Ben Howard

Ben Howard is a rising singer-songwriter with ties to Mumford & Sons and the burgeoning British folk scene. This summer, Howard will tour the States, with stops at Bonnaroo and Sasquatch! Music Festival, promoting his excellent album Every Kingdom. We spoke with Howard about his first forays into writing music, his idea of the perfect song and more.

When did you write your first song?

I was ten or eleven. It was probably the worst song ever. I’m glad it’s disappeared somewhere, but my mum’s probably got a written copy of it. She keeps coming out with them every now and then, going, “Do you remember this? Look what I found!” I was a little kid.

Do you remember the title?

No, [laughs] I’m glad I don’t. I remember writing a song called “Fields of Gold,” and then realizing a few years later that I’d actually just nipped that from Sting.

What style were your first songs in? Are they the same style you do now?

No, not at all. I was 11 years old or something, so I hope I’ve improved a bit. When I was a kid I started playing guitar because I liked to put words together and make stuff up. I was quite an imaginative little kid I guess. So your standard little love songs turned into your standard adolescent love songs. I think you start getting your own take on things when you’re a late teen. That’s when everything changes.

Who are some of your songwriting heroes?

One of my biggest heroes is [British folk singer] John Martyn. When I was a little kid I listened to James Taylor; my parents played that for me. I’m constantly being influenced. I listen to songs nowadays and I’m like, “Wow, I’d love to write a song nearly like that.” I’ve everything from Bon Iver to The Black Keys to Tom Martin, Dylan, everything in between.

Do you have a typical approach to writing songs?

Not really. I always let a song come to me rather than sit down and do a writing session or do any co-writes. I write anytime I feel like I’ve got something to write a song about. I try not to put any pressure on writing songs or putting a time frame on it. Hopefully something will come up that I feel I need to write a song about.

When that song comes to you do you keep the lyrics as is or do you end up working on them a lot?

Usually I work on them quite a bit. I’ve had a couple songs in the past that you write in a day or two, but there are ones I’ll have guitar music to and I’ll try to put words or a melody to it for ages. I’ll give up on it, then find it six months later and say, “this could really work.” You end up mashing a couple songs together and then you put words on. I spend most of the time on lyrics and vocal melody, really.

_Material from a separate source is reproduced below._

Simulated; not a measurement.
{"formula": "AgIO3", "space_group": "Pbca", "property": "the band gap in the modified Becke–Johnson potential, a semilocal stand-in for a hybrid", "method": {"name": "the mBJ potential, starting from the crystal as relaxed in r²SCAN+rVV10", "program": "VASP 6.6.1", "run_in": "mBJ", "in_general": "Tran and Blaha's potential (2009) is made for gaps. It is self-consistent on the ground state's structure and magnetic order, without spin–orbit coupling. In our tests against measured gaps, it erred by 0.2 eV without bias for 29 common s–p semiconductors, where r²SCAN was 0.55 too low. mBJ averaged 0.7 too low for wide-gap insulators, 0.4 for empty d shells and 1.3 for copper(I). Open d shells can be far off. VASP gives the potential and its levels, and our own scripts find the band edges.", "caveats": ["The authors of mBJ fitted its two parameters to the measured band gaps of 23 solids, and this crystal may have been among them."]}, "structure": {"cell": {"a": 5.367, "b": 7.411, "c": 15.127}, "sites": [["Ag", "8c", 0.2399, 0.1543, 0.2109], ["I", "8c", 0.2243, 0.5969, 0.9189], ["O", "8c", 0.0133, 0.7099, 0.4137], ["O", "8c", 0.0164, 0.5778, 0.0878], ["O", "8c", 0.1719, 0.0968, 0.8037]], "relaxed_in": "r²SCAN+rVV10", "starting_structure": "a calculated one from the Materials Project"}, "values": {"band_gap_in_mBJ_in_eV": 3.44, "excess_of_the_least_direct_gap_over_the_band_gap_in_mBJ_in_eV": 0.02}, "notes_on_the_results": {"notes": ["Band gap in mBJ, by VASP, on the structure that r²SCAN+rVV10 gave: 3.44 eV, indirect, from a point near k = (0, 0.27, 0) to Γ. At their nearest, the two edges' k-points lie 0.23 Å⁻¹ apart. The least direct gap is 3.46 eV, at Γ. Here k is in the reciprocal axes of the conventional cell.", "The potential's strength c, which follows from the cell's mean of |∇ρ|/ρ, is 1.41. Becke and Johnson's own potential has c = 1.", "Band gap in r²SCAN+rVV10 itself, by our DFT code in the ground state: 2.68 eV, indirect, from a point near k = (0, 0.27, 0) to Γ."]}, "run_times": {"this_calculation": ["VASP, mBJ ground state and band-edge search (40 atoms, 18 k-points): 25 min on 16 vCPUs (AMD EPYC)."]}}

What percentage of your songs you start do you actually finish?

I’d say probably around 10 to 15 a year. I never write words down so a lot of them I forget, but I go by the formula that the best ones are the ones you remember.

What’s a song on Every Kingdom you’re especially proud of?

My favorite from the record is a song called “Black Flies.” It’s just one tune that still rings really true. A lot of songs they get older and the people you’re singing about change; the songs develop different meanings. Not that I lose interest in them, but the people and things they’re about change. But “Black Flies” still feels very focused and current in my head. It’s one of the most simple, but it’s got a lot to it.

What’s a lyric on Every Kingdom that you’re especially proud of?

The start of “Everything” always reminds me of home when I sing it so I always think it’s quite a good little lyric because it pictures a place for me instantly. It’s nothing profound, it’s just “and the birds still sing outside these windows where we sat together.” It always reminds me of my little window at home.

What inspires you to write songs?

Mostly places and the people who come in and out of my life, whether it’s a love relationship or a friendship. I think about that myself a lot; I always try to write songs about other people and scenarios. I’ve always liked the idea of making up something completely random, but I always end up having a self-reflective moment and end up writing a song about myself. I’m like, next song I’ll try to write about something else.

Whats a song of yours that’s really touched people?

We get a lot of amazing comments from people. I get little notes every now and then at shows which is always really sweet. I get quite a lot of little notes about “Keep Your Head Up” because it’s an encouragement song more than anything and people seem to connect with that quite a lot. But rather than individual songs, I’ve been trying to worry more about how people have been drawn to the record. It was a little project we’ve had going on in the Southwest. No one really knew about us and now we get messages about the songs all the time. Things are kind of blowing up, and we’re learning to deal with it.

Do you ever do any other kinds of writing?

Not really. I probably read more than write. I wrote a few poems when I was a kid, and I’d write some short stories and stuff. I kind of gave it up and focused most of my attention on writing songs.

What do you consider a perfect song written by someone else?

One is Joni Mitchell’s “Both Sides Now.” I think it’s lyrically an absolute beauty, an amazing gem of a song, and there’s not a single line that shouldn’t be there. It’s really obvious but also really poetic. I’ve always adored that song. The older you get the more you understand it, and the more it rings true.

And Leonard Cohen’s “Avalanche.” It’s one of the greatest songs ever written. I just love how much hatred’s in that song, just the attitude and feel of it. In a similar vein, Bob Dylan’s “Masters of War.” Those are the three greatest for me, and perfect in their own right.